Tuesday, February 1, 2011

February 22, 1864 --- The Flowery Land Mutineers

The streets near Newgate Prison - from Ludgate to Smithfield - are packed with 20,000 people; the London mob drawn to the first mass hanging in half a century. In the apocalyptic prose of The Daily News, the grim "entertainment" of the day produces "an open expression of abandoned depravity and rampant sin [which] has probably not been exceeded since the world began."

Five men, 4 Filipinos and a Turk, will swing for a brutal mutiny aboard the Flowery Land. Capt. John Smith had sailed for Singapore out of London in July. His crew of 19 was almost entirely foreign. Although Smith was supposedly a reasonable master, there was trouble from the outset, Six weeks out, in the waters off Brazil, and fortified with wine looted from the hold, several of the men mutinied. They murdered and savaged the bodies of the only three Englishmen aboard: the Captain, his brother and the first mate. The second mate, the only experienced sailor left, was ordered to head for Buenos Aires. Off Montevideo, the Flowery Land was scuttled. The Chinese cook and cabin boy were left to go down with the ship, the steward was thrown into the sea.

Once ashore, Taffir, the surviving mate escaped from the mutineers and told his horrible story, repeating it at the Old Bailey. 7 men were condemned, two of those respited. The five men march to the gallows, passing their freshly dug waiting graves. Marwood, the legendary Victorian hangman (left), has prepared the ropes.  The raucous crowd falls briefly silent, quiet enough for The Times to report "the gibbet creaked audibly, for the five murderers hung dying side by side."

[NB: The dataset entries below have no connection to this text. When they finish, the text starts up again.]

Relaxed structures: Mg4Ge3Se5Te2

Biaxial strain was applied to Mg4Ge3Se5Te2 in the (0001) plane. Positive strain is tensile. Indices refer to the conventional cell of the ordered crystal (R3m). The atoms and the rest of the lattice relaxed, so that the only stress is the imposed one.

Mg4Ge3Se5Te2 (R3m), relaxed in HSE06 (VASP):
{"group": "R3m", "cell": {"a": 4.007, "c": 68.458}, "sites": [["Ge", "3a", 0, 0, 0.1462], ["Ge", "3a", 0, 0, 0.4272], ["Ge", "3a", 0, 0, 0.572], ["Mg", "3a", 0, 0, 0.2847], ["Mg", "3a", 0, 0, 0.7145], ["Mg", "3a", 0, 0, 0.8591], ["Mg", "3a", 0, 0, 0.9964], ["Se", "3a", 0, 0, 0.07], ["Se", "3a", 0, 0, 0.2147], ["Se", "3a", 0, 0, 0.5035], ["Se", "3a", 0, 0, 0.6406], ["Se", "3a", 0, 0, 0.9292], ["Te", "3a", 0, 0, 0.3555], ["Te", "3a", 0, 0, 0.7867]]}

Mg4Ge3Se5Te2 (R3m), relaxed in SCAN (VASP):
{"group": "R3m", "cell": {"a": 4.009, "c": 68.577}, "sites": [["Ge", "3a", 0, 0, 0.428], ["Ge", "3a", 0, 0, 0.5727], ["Ge", "3a", 0, 0, 0.854], ["Mg", "3a", 0, 0, 0.0036], ["Mg", "3a", 0, 0, 0.141], ["Mg", "3a", 0, 0, 0.2855], ["Mg", "3a", 0, 0, 0.7152], ["Se", "3a", 0, 0, 0.0707], ["Se", "3a", 0, 0, 0.3593], ["Se", "3a", 0, 0, 0.4964], ["Se", "3a", 0, 0, 0.7855], ["Se", "3a", 0, 0, 0.9302], ["Te", "3a", 0, 0, 0.2133], ["Te", "3a", 0, 0, 0.6445]]}

Mg4Ge3Se5Te2 (R3m), -1% biaxial strain in the (0001) plane, relaxed in HSE06 (VASP):
{"group": "R3m", "cell": {"a": 3.967, "c": 68.959}, "sites": [["Ge", "3a", 0, 0, 0.1462], ["Ge", "3a", 0, 0, 0.4271], ["Ge", "3a", 0, 0, 0.572], ["Mg", "3a", 0, 0, 0.2848], ["Mg", "3a", 0, 0, 0.7144], ["Mg", "3a", 0, 0, 0.8591], ["Mg", "3a", 0, 0, 0.9964], ["Se", "3a", 0, 0, 0.0699], ["Se", "3a", 0, 0, 0.2147], ["Se", "3a", 0, 0, 0.5034], ["Se", "3a", 0, 0, 0.6406], ["Se", "3a", 0, 0, 0.9293], ["Te", "3a", 0, 0, 0.3554], ["Te", "3a", 0, 0, 0.7867]]}

Mg4Ge3Se5Te2 (R3m), -1% biaxial strain in the (0001) plane, relaxed in PBEsol (VASP):
{"group": "R3m", "cell": {"a": 3.952, "c": 68.609}, "sites": [["Ge", "3a", 0, 0, 0.4281], ["Ge", "3a", 0, 0, 0.5727], ["Ge", "3a", 0, 0, 0.8538], ["Mg", "3a", 0, 0, 0.0037], ["Mg", "3a", 0, 0, 0.141], ["Mg", "3a", 0, 0, 0.2854], ["Mg", "3a", 0, 0, 0.7154], ["Se", "3a", 0, 0, 0.0711], ["Se", "3a", 0, 0, 0.3595], ["Se", "3a", 0, 0, 0.4967], ["Se", "3a", 0, 0, 0.7853], ["Se", "3a", 0, 0, 0.9298], ["Te", "3a", 0, 0, 0.2132], ["Te", "3a", 0, 0, 0.6445]]}

Mg4Ge3Se5Te2 (R3m), -1% biaxial strain in the (0001) plane, relaxed in r2SCAN (VASP):
{"group": "R3m", "cell": {"a": 3.976, "c": 69.155}, "sites": [["Ge", "3a", 0, 0, 0.1461], ["Ge", "3a", 0, 0, 0.4271], ["Ge", "3a", 0, 0, 0.5721], ["Mg", "3a", 0, 0, 0.2848], ["Mg", "3a", 0, 0, 0.7144], ["Mg", "3a", 0, 0, 0.8591], ["Mg", "3a", 0, 0, 0.9964], ["Se", "3a", 0, 0, 0.0697], ["Se", "3a", 0, 0, 0.2146], ["Se", "3a", 0, 0, 0.5036], ["Se", "3a", 0, 0, 0.6406], ["Se", "3a", 0, 0, 0.9293], ["Te", "3a", 0, 0, 0.3554], ["Te", "3a", 0, 0, 0.7867]]}

Mg4Ge3Se5Te2 (R3m), -2% biaxial strain in the (0001) plane, relaxed in HSE06 (VASP):
{"group": "R3m", "cell": {"a": 3.927, "c": 69.459}, "sites": [["Ge", "3a", 0, 0, 0.1461], ["Ge", "3a", 0, 0, 0.4271], ["Ge", "3a", 0, 0, 0.572], ["Mg", "3a", 0, 0, 0.2849], ["Mg", "3a", 0, 0, 0.7144], ["Mg", "3a", 0, 0, 0.8591], ["Mg", "3a", 0, 0, 0.9964], ["Se", "3a", 0, 0, 0.0699], ["Se", "3a", 0, 0, 0.2147], ["Se", "3a", 0, 0, 0.5034], ["Se", "3a", 0, 0, 0.6407], ["Se", "3a", 0, 0, 0.9293], ["Te", "3a", 0, 0, 0.3554], ["Te", "3a", 0, 0, 0.7867]]}

Mg4Ge3Se5Te2 (R3m), -2% biaxial strain in the (0001) plane, relaxed in PBEsol (VASP):
{"group": "R3m", "cell": {"a": 3.912, "c": 69.161}, "sites": [["Ge", "3a", 0, 0, 0.428], ["Ge", "3a", 0, 0, 0.5728], ["Ge", "3a", 0, 0, 0.8539], ["Mg", "3a", 0, 0, 0.0036], ["Mg", "3a", 0, 0, 0.141], ["Mg", "3a", 0, 0, 0.2854], ["Mg", "3a", 0, 0, 0.7153], ["Se", "3a", 0, 0, 0.071], ["Se", "3a", 0, 0, 0.3594], ["Se", "3a", 0, 0, 0.4967], ["Se", "3a", 0, 0, 0.7852], ["Se", "3a", 0, 0, 0.9299], ["Te", "3a", 0, 0, 0.2133], ["Te", "3a", 0, 0, 0.6445]]}

Mg4Ge3Se5Te2 (R3m), -2% biaxial strain in the (0001) plane, relaxed in r2SCAN (VASP):
{"group": "R3m", "cell": {"a": 3.936, "c": 69.644}, "sites": [["Ge", "3a", 0, 0, 0.4279], ["Ge", "3a", 0, 0, 0.5729], ["Ge", "3a", 0, 0, 0.8539], ["Mg", "3a", 0, 0, 0.0036], ["Mg", "3a", 0, 0, 0.1409], ["Mg", "3a", 0, 0, 0.2857], ["Mg", "3a", 0, 0, 0.7151], ["Se", "3a", 0, 0, 0.0706], ["Se", "3a", 0, 0, 0.3593], ["Se", "3a", 0, 0, 0.4964], ["Se", "3a", 0, 0, 0.7854], ["Se", "3a", 0, 0, 0.9303], ["Te", "3a", 0, 0, 0.2134], ["Te", "3a", 0, 0, 0.6446]]}

Mg4Ge3Se5Te2 (R3m), -3% biaxial strain in the (0001) plane, relaxed in HSE06 (VASP):
{"group": "R3m", "cell": {"a": 3.887, "c": 69.967}, "sites": [["Ge", "3a", 0, 0, 0.1461], ["Ge", "3a", 0, 0, 0.4271], ["Ge", "3a", 0, 0, 0.5721], ["Mg", "3a", 0, 0, 0.2849], ["Mg", "3a", 0, 0, 0.7143], ["Mg", "3a", 0, 0, 0.8591], ["Mg", "3a", 0, 0, 0.9964], ["Se", "3a", 0, 0, 0.0699], ["Se", "3a", 0, 0, 0.2147], ["Se", "3a", 0, 0, 0.5034], ["Se", "3a", 0, 0, 0.6407], ["Se", "3a", 0, 0, 0.9294], ["Te", "3a", 0, 0, 0.3554], ["Te", "3a", 0, 0, 0.7866]]}

Mg4Ge3Se5Te2 (R3m), -3% biaxial strain in the (0001) plane, relaxed in PBEsol (VASP):
{"group": "R3m", "cell": {"a": 3.872, "c": 69.724}, "sites": [["Ge", "3a", 0, 0, 0.1462], ["Ge", "3a", 0, 0, 0.4272], ["Ge", "3a", 0, 0, 0.572], ["Mg", "3a", 0, 0, 0.2848], ["Mg", "3a", 0, 0, 0.7145], ["Mg", "3a", 0, 0, 0.8591], ["Mg", "3a", 0, 0, 0.9963], ["Se", "3a", 0, 0, 0.0701], ["Se", "3a", 0, 0, 0.2148], ["Se", "3a", 0, 0, 0.5033], ["Se", "3a", 0, 0, 0.6406], ["Se", "3a", 0, 0, 0.9291], ["Te", "3a", 0, 0, 0.3555], ["Te", "3a", 0, 0, 0.7867]]}

Mg4Ge3Se5Te2 (R3m), -3% biaxial strain in the (0001) plane, relaxed in r2SCAN (VASP):
{"group": "R3m", "cell": {"a": 3.895, "c": 70.142}, "sites": [["Ge", "3a", 0, 0, 0.1461], ["Ge", "3a", 0, 0, 0.4271], ["Ge", "3a", 0, 0, 0.5721], ["Mg", "3a", 0, 0, 0.285], ["Mg", "3a", 0, 0, 0.7143], ["Mg", "3a", 0, 0, 0.8591], ["Mg", "3a", 0, 0, 0.9964], ["Se", "3a", 0, 0, 0.0697], ["Se", "3a", 0, 0, 0.2146], ["Se", "3a", 0, 0, 0.5036], ["Se", "3a", 0, 0, 0.6407], ["Se", "3a", 0, 0, 0.9294], ["Te", "3a", 0, 0, 0.3554], ["Te", "3a", 0, 0, 0.7866]]}

Mg4Ge3Se5Te2 (R3m), -3% biaxial strain in the (0001) plane, relaxed in SCAN (VASP):
{"group": "R3m", "cell": {"a": 3.889, "c": 70.064}, "sites": [["Ge", "3a", 0, 0, 0.4279], ["Ge", "3a", 0, 0, 0.5729], ["Ge", "3a", 0, 0, 0.854], ["Mg", "3a", 0, 0, 0.0036], ["Mg", "3a", 0, 0, 0.141], ["Mg", "3a", 0, 0, 0.2857], ["Mg", "3a", 0, 0, 0.715], ["Se", "3a", 0, 0, 0.0705], ["Se", "3a", 0, 0, 0.3592], ["Se", "3a", 0, 0, 0.4965], ["Se", "3a", 0, 0, 0.7854], ["Se", "3a", 0, 0, 0.9303], ["Te", "3a", 0, 0, 0.2134], ["Te", "3a", 0, 0, 0.6446]]}

Mg4Ge3Se5Te2 (R3m), -3% biaxial strain in the (0001) plane, other dimensions held, relaxed in HSE06 (VASP):
{"group": "R3m", "cell": {"a": 3.887, "c": 68.457}, "sites": [["Ge", "3a", 0, 0, 0.1462], ["Ge", "3a", 0, 0, 0.4271], ["Ge", "3a", 0, 0, 0.5721], ["Mg", "3a", 0, 0, 0.2849], ["Mg", "3a", 0, 0, 0.7144], ["Mg", "3a", 0, 0, 0.8591], ["Mg", "3a", 0, 0, 0.9963], ["Se", "3a", 0, 0, 0.0699], ["Se", "3a", 0, 0, 0.2147], ["Se", "3a", 0, 0, 0.5035], ["Se", "3a", 0, 0, 0.6406], ["Se", "3a", 0, 0, 0.9293], ["Te", "3a", 0, 0, 0.3554], ["Te", "3a", 0, 0, 0.7867]]}

Mg4Ge3Se5Te2 (R3m), -3% biaxial strain in the (0001) plane, other dimensions held, relaxed in PBEsol (VASP):
{"group": "R3m", "cell": {"a": 3.872, "c": 68.056}, "sites": [["Ge", "3a", 0, 0, 0.1462], ["Ge", "3a", 0, 0, 0.4272], ["Ge", "3a", 0, 0, 0.572], ["Mg", "3a", 0, 0, 0.2847], ["Mg", "3a", 0, 0, 0.7145], ["Mg", "3a", 0, 0, 0.8591], ["Mg", "3a", 0, 0, 0.9963], ["Se", "3a", 0, 0, 0.0701], ["Se", "3a", 0, 0, 0.2148], ["Se", "3a", 0, 0, 0.5034], ["Se", "3a", 0, 0, 0.6405], ["Se", "3a", 0, 0, 0.929], ["Te", "3a", 0, 0, 0.3555], ["Te", "3a", 0, 0, 0.7867]]}

Mg4Ge3Se5Te2 (R3m), -3% biaxial strain in the (0001) plane, other dimensions held, relaxed in r2SCAN (VASP):
{"group": "R3m", "cell": {"a": 3.895, "c": 68.662}, "sites": [["Ge", "3a", 0, 0, 0.1461], ["Ge", "3a", 0, 0, 0.4271], ["Ge", "3a", 0, 0, 0.5721], ["Mg", "3a", 0, 0, 0.2849], ["Mg", "3a", 0, 0, 0.7143], ["Mg", "3a", 0, 0, 0.8591], ["Mg", "3a", 0, 0, 0.9963], ["Se", "3a", 0, 0, 0.0697], ["Se", "3a", 0, 0, 0.2147], ["Se", "3a", 0, 0, 0.5036], ["Se", "3a", 0, 0, 0.6406], ["Se", "3a", 0, 0, 0.9294], ["Te", "3a", 0, 0, 0.3554], ["Te", "3a", 0, 0, 0.7867]]}
Relaxed structures from a DFT study of Re on Ti's site in free-standing monolayer TiS3

They can include metastable forms and reference structures, such as a clean host or a free molecule. Learned potentials proposed many of the starting structures, and made any amorphous part.

A slab (ReS144Ti47, net moment 1 μB), relaxed in r2SCAN+rVV10:
192
Lattice="20.407 0 0 0 20.027 0 0 0 22" pbc="T T F"
S -0.001 1.489 8.126
S 0.001 18.52 8.126
S 3.417 1.479 8.16
S 6.808 1.477 8.192
S 10.203 1.474 8.202
S 13.598 1.477 8.192
S 16.988 1.479 8.159
S 0 3.524 8.179
S 3.411 3.514 8.169
S 6.808 3.511 8.196
S 10.203 3.508 8.201
S 13.598 3.511 8.194
S 16.995 3.515 8.167
S 0 6.489 8.196
S 3.395 6.483 8.203
S 6.799 6.484 8.196
S 10.203 6.483 8.196
S 13.608 6.484 8.196
S 17.011 6.482 8.204
S 0 8.523 8.208
S 3.396 8.516 8.201
S 6.8 8.518 8.198
S 10.203 8.517 8.196
S 13.607 8.518 8.198
S 17.011 8.516 8.199
S 0 11.485 8.209
S 3.395 11.493 8.2
S 6.8 11.49 8.199
S 10.203 11.491 8.197
S 13.607 11.491 8.198
S 17.011 11.492 8.201
S 0 13.519 8.196
S 3.395 13.527 8.205
S 6.799 13.525 8.197
S 10.203 13.526 8.197
S 13.608 13.525 8.197
S 17.011 13.526 8.204
S -0.001 16.484 8.18
S 3.41 16.495 8.169
S 6.808 16.498 8.196
S 10.202 16.501 8.202
S 13.597 16.497 8.195
S 16.994 16.494 8.169
S 3.419 18.53 8.161
S 6.809 18.532 8.193
S 10.204 18.535 8.202
S 13.599 18.532 8.192
S 16.989 18.529 8.159
Ti 1.712 2.483 9.639
Ti 18.693 2.483 9.638
Ti 1.712 17.526 9.639
Ti 18.694 17.526 9.638
Ti 5.11 2.493 9.688
Ti 8.506 2.491 9.703
Ti 11.9 2.492 9.702
Ti 15.296 2.493 9.687
Ti 1.698 7.501 9.704
Ti 5.102 7.5 9.699
Ti 8.503 7.5 9.697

While no one wept for the condemned, the bloodthirsty crowd disquieted many. The Standard commented, "Vice and crime were holding their Saturnalia, while Folly looked on from dear-bought seats in adjacent windows." The latter a comment on those gentry who paid £75 for a private viewing. The Home Secretary rejected a call for an end to public executions. Sir George Grey conceded that the behavior of some in the crowd may have been, in his word, "revolting," but overall such events do serve a public good.  He told the House of Commons that many of the onlookers "left with impressions that may be salutary." The Times agreed, "It is but natural that a more ... horrible crime than usual should be followed by a more horrible punishment than usual."

Nonetheless, by 1868, Parliament banned public hangings.